The Masters Golf Tournament is going 3-D for the first time next month through a partnership with Comcast Corp, the largest US cable television provider.
Comcast and the Augusta National Golf Club said on Monday that two hours of live 3-D footage of the Masters would be available to Comcast viewers with 3-D capable TV sets and personal computers.
It will be shown free to Comcast subscribers on a dedicated 3-D channel from April 7-11, and on the Internet at www.masters.com.
Comcast said it was the "first live next generation 3-D broadcast of a major sporting event" on television.
Masters Tournament chairman Billy Payne said in a release that the 3-D coverage would focus primarily on the second nine holes of the Augusta course.
The move reflects a growing drive to adopt the 3-D format for the small screen, spurred at movie theaters through the success of films like Avatar and Alice in Wonderland, and in consumer electronics with the arrival of 3-D enabled TV sets from manufacturers like Sony, Panasonic and Samsung.
Cable channel Discovery Communications said in January that it plans to launch a dedicated 3-D network with Imax Corp and Sony in the United States in 2011.

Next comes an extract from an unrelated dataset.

"N 1.92 -0.84 1.32; Ta -1.09 1.88 1.22; Ta -0.33 -2.32 -0.90; Ta -2.06 -1.15 1.16; Ta -1.58 0.16 -2.24; Ta 1.47 0.02 -2.35; N 1.89 1.75 -1.04; Ta 2.87 0.67 0.35; Ta 0.76 0.18 2.90; Ta 0.08 2.54 -1.65; Ta 0.56 -2.36 1.84; Ta 2.56 -2.12 -0.32; N -2.81 0.80 1.65; N 1.42 -2.17 -2.12; N 0.74 2.47 2.15; N -1.27 3.35 -0.13"}, "host_atoms_displaced_over_1_Å_at_the_start": {}, "rise_in_the_cell's_pressure_on_insertion_GPa": 1.06, "estimated_change_at_a_relaxed_volume_eV": {"solution_energy": -0.03, "barrier": -0.13}, "at_the_top": {"neighbours": {"N": {"count": 2, "shortest_Å": 1.69, "mean_Å": 1.8}, "Ta": {"count": 6, "shortest_Å": 2.44, "mean_Å": 2.8}}, "charge_e": 0.98, "volume_Å³": 11.3, "moment_μB": 0.0, "atoms_near": "N -0.75 1.46 0.40; N 0.52 -0.94 1.57; Ta 0.04 -0.48 -2.40; Ta 2.15 0.45 1.40; Ta 1.25 -2.37 0.00; Ta -1.28 2.06 -1.48; Ta -1.75 -2.50 -0.61; Ta 0.60 3.03 0.62; N 0.05 -2.64 -1.77; Ta 2.03 2.01 -1.58; Ta -2.32 1.63 1.71; Ta -0.54 -0.21 3.41; Ta -0.77 -2.64 2.16; Ta -2.93 -0.29 -1.91; N -0.60 2.03 2.82"}, "moving_most_across_the_top": "the guest", "at_the_end": {"neighbours": {"N": {"count": 1, "shortest_Å": 1.76, "mean_Å": 1.76}, "Ta": {"count": 7, "shortest_Å": 2.38, "mean_Å": 2.65}}, "charge_e": -0.14, "volume_Å³": 14.2, "moment_μB": 0.0}, "jump_Å": 2.33, "neighbours_left_behind": 6, "other_atoms_that_moved_over_1_Å": ["N 1.5"], "band": [[0.0, 0.0], [0.2, 0.14], [0.3, 0.73], [0.4, 0.77], [0.3, 0.9], [0.4, 1.42], [0.5, 1.86], [0.9, 2.88], [1.4, 3.46], [2.1, 3.09], [2.3, 3.02]], "other_bands'_tops_eV": ["3.72 (unfinished)", "3.82 (unfinished)", "4.10 (unfinished)"], "moved_with_spin": false, "rise_in_the_cell's_pressure_from_start_to_top_GPa": 1.69}}, {"cell": 3, "doubts": ["Some of these results are doubtful; see the notes after them."], "solution_energy_eV": {"r²SCAN": 1.36, "PBEsol": 0.93, "RPBE": 1.3}, "barrier_eV": {"r²SCAN": 0.75, "PBEsol": 0.77, "RPBE": 0.73}, "top_over_the_element_eV": {"r²SCAN": 2.11, "PBEsol": 1.7, "RPBE": 2.03}, "end_over_start_eV": {"r²SCAN": -1.22, "PBEsol": -1.21, "RPBE": -1.11}, "log10_of_the_hop's_rate_per_s": {"100 °C": {"r²SCAN": 2.8, "PBEsol": 2.5, "RPBE": 3.0, "spread": 0.5}, "400 °C": {"r²SCAN": 7.5, "PBEsol": 7.4, "RPBE": 7.7, "spread": 0.3}}, "host_settled_by_eV": {"r²SCAN": 0.53}, "in_r²SCAN": {"start's_distance_from_the_void_Å": 0.2, "at_the_start": {"neighbours": {"N": {"count": 2, "shortest_Å": 1.77, "mean_Å": 1.79}, "Ta": {"count": 8, "shortest_Å": 2.47, "mean_Å": 2.71}}, "charge_e": 0.87, "volume_Å³": 10.0, "moment_μB": 0.0, "atoms_near": "N 0.02 -1.57 -0.82; N 1.39 1.00 -0.61; Ta -0.43 -0.39 2.40; Ta 0.22 1.06 -2.33; N -2.13 -0.92 1.17; Ta -2.27 1.25 0.30; Ta 2.04 0.92 1.42; Ta -1.86 -0.95 -1.70; Ta 2.32 -0.91 -1.13; Ta 0.30 2.85 0.09; N 0.56 -2.26 1.68; Ta -1.18 -2.76 0.61; N -1.53 1.54 2.44"}, "host_atoms_displaced_over_1_Å_at_the_start": {"N": 2}, "rise_in_the_cell's_pressure_on_insertion_GPa": 1.23, "estimated_change_at_a_relaxed_volume_eV": {"solution_energy": -0.03, "barrier": -0.01}, "at_the_top": {"neighbours": {"N": {"count": 3, "shortest_Å": 1.72, "mean_Å": 1.92}, "Ta": {"count": 7, "shortest_Å": 2.38, "mean_Å": 2.74}}, "charge_e": 1.3, "volume_Å³": 8.7, "moment_μB": 0.0, "atoms_near": "N -0.46 -1.16 -1.18; N 0.85 1.46 -0.76; N 0.05 -1.72 1.37; Ta -1.10 0.15 2.10; Ta 1.94 -0.41 -1.49; Ta 1.72 1.45 1.17; N -2.64 -0.38 0.82; Ta -1.69 -2.30 0.33; Ta -0.26 1.43 -2.51; N -1.32 2.28 1.27; Ta 2.09 -1.12 1.80; Ta -2.32 -0.49 -1.92; N 2.43 -2.21 -0.01; Ta -2.83 1.78 -0.06; Ta -0.15 3.34 -0.28"}, "moving_most_across_the_top": "the guest", "at_the_end": {"neighbours": {"N": {"count": 2, "shortest_Å": 1.8, "mean_Å": 1.8}, "Ta": {"count": 7, "shortest_Å": 2.55, "mean_Å": 2.71}}, "charge_e": 0.87, "volume_Å³": 11.1, "moment_μB": 0.0}, "jump_Å": 2.08, "neighbours_left_behind": 5, "other_atoms_that_moved_over_1_Å": ["N 1.5", "N 1.4", "N 1.3", "Ta 1.0", "N 1.0"], "band": [[0.0, 0.0], [0.1, 0.24], [0.1, 0.32], [0.7, 0.7], [1.2, 0.5], [1.4, 0.1], [1.7, 0.03], [1.8, -0.87], [1.9, -0.82], [2.1, -1.23], [2.1, -1.46]], "other_bands'_tops_eV": ["0.77", "0.77", "0.93", "0.93 (unfinished)", "0.93 (unfinished)"], "moved_with_spin": false, "rise_in_the_cell's_pressure_from_start_to_top_GPa": 0.12}, "notes_on_the_results": {"doubts": ["The host settled by 0.5 eV around this guest, so its cell is no longer quite the one that other guests met."]}}], "run_times": ["a search for paths on the learned potential PET-MAD-S 1.6 (109 atoms): 4,279 s on 16 vCPUs (AMD EPYC).", "r²SCAN relaxations and elastic bands in our DFT code, for a guest in a void, 14 runs (109 atoms): 30 to 103 s each on one H200.", "searches for saddles and their ends with a learned potential, and not DFT, 7 runs (109 atoms): 27 to 139 s each on one shared H100.", "a search for paths on the learned potential PET-MAD-S 1.6 (109 atoms): 2,339 s on 4 vCPUs (AMD EPYC).", "searches for lower electronic states, and single points in r²SCAN, PBEsol and RPBE, in our DFT code, 11 runs (108 to 109 atoms): 42 to 158 s each on one H200.", "r²SCAN relaxation of an element's crystal in our DFT code (2 atoms): 6 s on 8 vCPUs (AMD EPYC).", "PBEsol relaxation of an element's crystal in our DFT code (2 atoms): 5 s on 8 vCPUs (AMD EPYC).", "RPBE relaxation of an element's crystal in our DFT code (2 atoms): 6 s on 8 vCPUs (AMD EPYC).", "searches for lower electronic states, and single points in r²SCAN, PBEsol and RPBE, in our DFT code (108 atoms): 56 s on one H100."]}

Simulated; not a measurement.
{"formula": "C7H14N2O4", "space_group": "P-1", "property": "point defect", "of": {"defect": "O vacancy", "site": ["O", "2i", 0.3681, 0.5323, 0.3082]}, "method": {"name": "r²SCAN+rVV10 supercell at one k-point, searched from several starting structures in PBEsol, corrected for its size, and set against HSE06's band edges", "program": "VASP 6.6.1, with our DFT code for the band edges and the permittivity, and pydefect 0.10.1 for the correction", "known_error": "Seven anion vacancies' levels were 0.6 eV from measured ones on average; formation energies were 0.5 eV off for Schottky and Frenkel pairs, nearly all in halides, and a like calculation of neutral oxygen vacancies was 0.8 eV off."}, "notes": ["Charges from +2 to −2 were calculated, in a supercell of 108 atoms whose images lie 9.1 Å apart. There, at one mean-value k-point, away from Γ, VASP relaxed 17 defect structures with PBEsol, and then, with r²SCAN+rVV10, the best at each charge that the defect held. A relaxation stops, often at its first step in the second functional, once it is predicted to gain under 4 meV more in the first or 8 meV in the second, and that gain is counted. One that runs out of steps may have up to 50 meV left. The size correction (after Kumagai and Oba) uses a static permittivity of 3.4 to 4.1 by axis. Of three sites it is on the one that is lowest at a charge of 0, by 0.32 and 1.51 eV in PBEsol. Its other charges were started only there, and on another site its levels may differ. Of the four sites that O has, only three were calculated.", "Only the nearest neighbours are listed, so longer bonds may be left out.", "The remaining notes are on the crystal's structure and ground state.", "In a crystal of molecules, the gap in r²SCAN+rVV10 was typically 35 to 45% narrower than by G₀W₀ in our tests."], "caution": "Some of these results are doubtful; see the notes after them.", "structure": {"cell": {"a": 7.296, "b": 8.163, "c": 8.73, "alpha": 114.78, "beta": 105.09, "gamma": 94.34}, "sites": [["C", "2i", 0.0194, 0.2191, 0.3693], ["C", "2i", 0.0244, 0.7358, 0.3763], ["C", "2i", 0.168, 0.3558, 0.5041], ["C", "2i", 0.2569, 0.5164, 0.8401], ["C", "2i", 0.2785, 0.9764, 0.6462], ["C", "2i", 0.3651, 0.9516, 0.1885], ["C", "2i", 0.445, 0.9065, 0.7283], ["H", "2i", 0.0123, 0.8444, 0.7731], ["H", "2i", -0.0129, 0.1834, 0.9736], ["H", "2i", 0.0869, 0.7498, 0.2817], ["H", "2i", 0.1889, 0.1438, 0.0283], ["H", "2i", 0.2081, 0.6462, 0.8744], ["H", "2i", 0.2419, 0.4636, 0.9327], ["H", "2i", 0.2506, 0.0957, 0.7493], ["H", "2i", 0.2914, 0.4354, 0.5019], ["H", "2i", 0.2686, 0.4353, 0.2022], ["H", "2i", 0.3122, 0.014, 0.5493], ["H", "2i", 0.3724, 0.6403, 0.2871], ["H", "2i", 0.4067, 0.5362, 0.8415], ["H", "2i", 0.4152, 0.8735, 0.8296], ["H", "2i", 0.4642, 0.78, 0.6253], ["O", "2i", 0.1249, 0.2353, 0.0017], ["O", "2i", 0.2347, 0.958, 0.0638], ["O", "2i", 0.3452, 0.8377, 0.2471], ["O", "2i", 0.3681, 0.5323, 0.3082], ["N", "2i", 0.0981, 0.8359, 0.5528], ["N", "2i", 0.1375, 0.3806, 0.6609]], "relaxed_in": "r²SCAN+rVV10", "starting_structure": "a measured one from the Crystallography Open Database"}, "values": {"stable_charges": null, "transition_levels": null, "formation_energy_with_fermi_level_at_valence_band_top_eV": null, "formation_energy_with_fermi_level_in_mid_gap_eV": null}, "ground_state": {"method": "r²SCAN+rVV10", "program": "our DFT code", "energy_above_hull_meV_per_atom": 138, "magnetic_order": "none"}, "notes_on_the_results": {"notes": ["The band edges are HSE06's, by our DFT code, 6.0 eV apart. Aligned by the mean electrostatic potential, HSE06's valence-band top lies 0.71 eV below r²SCAN+rVV10's, and its conduction-band bottom 0.47 eV above r²SCAN+rVV10's, whose gap is 4.81 eV with the supercell's settings. Unless it is said below, a deep level stays put while those edges move, so its depth changes by that edge's shift.", "The defect's levels aren't settled, since at a charge of +2 the whole cell rearranged.", "The study goes on without counting those runs of the defect, so none of the numbers below is settled. As the Fermi level rises through the gap, the defect's charge goes from +2 to 0. (+2/0) lies 2.09 eV above the valence-band top and 3.90 eV below the conduction-band bottom. It takes more than one electron at once (negative U), and there the charge +1 lies 0.11 eV higher.", "At a charge of 0, its 2 nearest H (at first 0.98 Å away) move by 0.5 to 0.7 Å inwards, and two H have formed a bond of 0.75 Å. At a charge of +2, one H atom nearby moves 1.5 Å away from the site, and then has 1 O at 0.98 Å, while one other H atom moves 1.1 Å away from the site, and 6 atoms have between them formed 3 H–O bonds of 0.97 to 1.20 Å.", "Formation energy, not settled: 0.83 eV with the Fermi level in mid-gap (−3.35 eV at the valence-band top and 0.83 eV at the conduction-band bottom), with a chemical potential, counted from the element at 0 K, of −2.56 eV for O, in equilibrium with elemental C, solid H₂O from the Materials Project, solid NH₃·H₂O and solid CH₄ from the Materials Project. By these energies the crystal can't form from H₂, N₂ and O₂ at 1000 K and 1 bar (−0.71 eV for H, −1.03 eV for N and −1.10 eV for O), so, of the growths that its competing phases allow, the one that needs the least of those gases is taken, whether or not it is the best. Where the energy is below zero, the defect would form until it had moved the Fermi level. These energies put the crystal 138 meV per atom above its competing phases of other formulas, so it is taken as level with them, which narrows the chemical potentials' range or fixes them.", "At a charge of +2 the defect can capture an electron from the conduction-band bottom, which frees 3.78 eV. Its luminescence isn't settled, since its levels aren't, so these numbers are only for information. The atoms then rearrange, by 4.4 amu^½ Å in mass-weighted distance, and give 2.11 eV to phonons, so the emission peaks at 1.67 eV. Of that relaxation, 0.30 eV is the correction for the cell's size, mostly for the ions' polarisation beyond it. The motion and its forces are only those within the cell. An atom moves by 1.5 Å or more, so that distance is too long if a like site lies nearer. By the forces that set off that motion, the phonons' mean energy is 50 meV, and so the Huang–Rhys factor is 43. That makes the band 0.76 eV wide at half its height in the cold, and 0.88 eV at 300 K. The two states' parabolas cross 0.33 eV up, which is the classical barrier to capture without light. Any error in HSE06's gap passes into these energies. This capture is at the level (+2/+1), 2.20 eV above the valence-band top and 3.78 eV below the conduction-band bottom. That isn't among the levels above, since the state at a charge of +1 misses being stable by 0.11 eV where it comes nearest. In that state, with one unpaired electron and 67% of the atoms' spin on two N and one C, one H atom nearby moves 1.8 Å, and then has 1 C at 1.11 Å, while 2 other H atoms move 0.9 to 1.0 Å away from the site, and 6 atoms have between them formed 2 H–O bonds of 0.97 to 1.04 Å and 1 C–H bond of 1.11 Å.", "At a charge of +2 at least one starting structure didn't settle, or rearranged the whole cell, and is left out.", "The remaining notes are on the crystal's structure and ground state.", "Its volume ends 6% smaller than in the measured structure from which it began. The calculation leaves out thermal and zero-point expansion."]}, "run_times": {"this_property": ["Our DFT code, r²SCAN single point, 2 runs (54 atoms): 8 s (36 k-points) and 15 s (96 k-points) on 16 vCPUs (AMD EPYC).", "Our DFT code, r²SCAN single point with band energies, 3 runs (54 atoms): from 6 s (48 k-points, bands at 4 k-points) to 36 s (36 k-points, bands at 45 k-points) on 16 vCPUs, summing to 63 s.", "Our DFT code, HSE06 single point with band energies (54 atoms, 12 k-points, bands at 2 k-points): 1.9 min on 16 vCPUs (AMD EPYC).", "Our DFT code, r²SCAN DFPT Γ-point phonons, permittivity and Born charges with their ground state (54 atoms, 36 k-points, further k-points of its own for the field's response): 83 s on 16 vCPUs (AMD EPYC).", "pydefect, finite-size charge corrections, 17 runs: 2 to 4 s each on 4 vCPUs, summing to 44 s.", "Its runs, timed or not, include those on the perfect crystal, and any on an element, but not those behind its hull of competing phases."]}}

Walt Disney Co's ESPN sports network plans to start a 3-D channel in June, beginning with the World Cup soccer match between hosts South Africa and Mexico in Johannesburg.
Derek Harrar, Comcast's senior vice president of video, said the company had been testing transmissions from Augusta for the past few weeks.
"The challenges to the players represented by the varied contours of the course come alive, and I particularly liked one shot where the sand flew from the bunker," Harrar wrote in a blog.